M3A1 Flame thrower tank

M3A1 Flame thrower

M3A1 Flame thrower

Development and Use of Flamethrower Tanks in the Pacific Theater

Challenges with Japanese Bunkers

During the Pacific campaign of World War II, Japanese defenses often relied heavily on reinforced bunkers that were resistant to conventional tank guns, such as the 37mm and 75mm. This posed significant challenges for U.S. forces, particularly the Marines, who initially relied on man-portable M1A1 flamethrowers to neutralize these bunkers. However, the flamethrower crews were highly vulnerable due to the weapon’s limited range and the heavy equipment they had to carry.

Early Attempts at Tank-Mounted Flamethrowers

To improve the effectiveness of flamethrowers and reduce the risk to operators, both the Marines and the U.S. Army began experimenting with mounting M1A1 flamethrowers on tanks in early 1943, drawing from their experiences in the Guadalcanal campaign.

----------

## TASK SET
1) Use the text on the M3A1 flame thrower tank to answer these.
(a) Which man-portable flamethrowers did the Marines initially rely on to neutralize the bunkers?
(b) When did the Marines and the U.S. Army begin experimenting with mounting flamethrowers on tanks?
(c) From which campaign did they draw their experiences for this?
2) List every different term containing at least one digit in the text on the M3A1 flame thrower tank, giving each only once and in order of first appearance.

----------

# A fitted model's guesses for possibly hypothetical materials (not calculations)

| crystal | space group | system | method | remark | result |
|---|---|---|---|---|---|
| Pr3Ni6Sb5 | Pmmn | neutral Sb vacancy (V_{Sb}), Sb-rich | ML-DFT (r2SCAN) | - | formation enthalpy 2.6 eV |
| TaZr2C3 | P-3m1 | neutral C vacancy, C-rich | ML-DFT (r2SCAN) | - | formation enthalpy 0.7 eV |
| Ba7SrGa4Sb4O24 | P-1 | V_{Ba} migration, ion charge: 2, path: the easiest | ML-HSE06 on a learned potential's paths | - | migration energy barrier 3.2 eV |
| Ru2IrO7 | Pnna | (011) surface | ML-r2SCAN+rVV10 | - | work function Φ 6.4 eV |
| amorphous In0.53Al0.34La0.13O1.5 | - | - | ML-r2SCAN+rVV10 | a learned potential made the glass | gravimetric density 5.7 g/cm^3 |
| amorphous La70As18Al12 oxide | - | - | ML-DFT (r2SCAN) | a learned potential made the glass | static relative permittivity 20 |
| NaHf3P5 | Cmcm | - | ML-DFT (r2SCAN) | - | ħω_p 3.3 eV |
| LiSi3BO8 | P-4 | - | ML-DFT (r2SCAN) | - | isotope-pure κph at T = 300 K, averaged over directions (BTE, r2SCAN) 8 W/(m K) |
| Ba3Sr4Mg2 | C2/m | (10-1) surface | ML-DFT (r2SCAN) | - | work function Φ 2.5 eV |
| Be4HfN4 | P-3 | - | ML-GW (G0W0 from r2SCAN) | - | estimated E_gap 3.6 eV |
| Pm-3m ScAl3(100) on R-3m MgAl2Se4(0001) | - | - | ML-r2SCAN+rVV10 with HSE06 band edges | this method failed a lab check | electron barrier height 0.1 eV |
| K5BiS4 | Pmn2_1 | (010) surface plane | ML-r2SCAN+rVV10 | - | ionisation energy 3.6 eV |
| MgSc3SbS7 | P2_1/m | (001) surface plane | ML-r2SCAN+D4 | - | γ_surf 0.3 J/m^2 |
| Cs2Hg3VF12 | C2/m | - | ML-r2SCAN+U | - | valence-band hole effective mass 14 m0 |
| C10H14N2O2S | P-1 | (-113) surface | an ML model of the study of adsorption in HSE06 (starting from r2SCAN's structures) | - | energy of adsorption of H2O from the Heyd–Scuseria–Ernzerhof (HSE06) functional -0.4 eV |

----------

## YOUR WRITTEN ANSWERS
1)
(a) M1A1 flamethrowers
(b) In early 1943
(c) The Guadalcanal campaign

2)
M3A1
37mm
75mm
M1A1
1943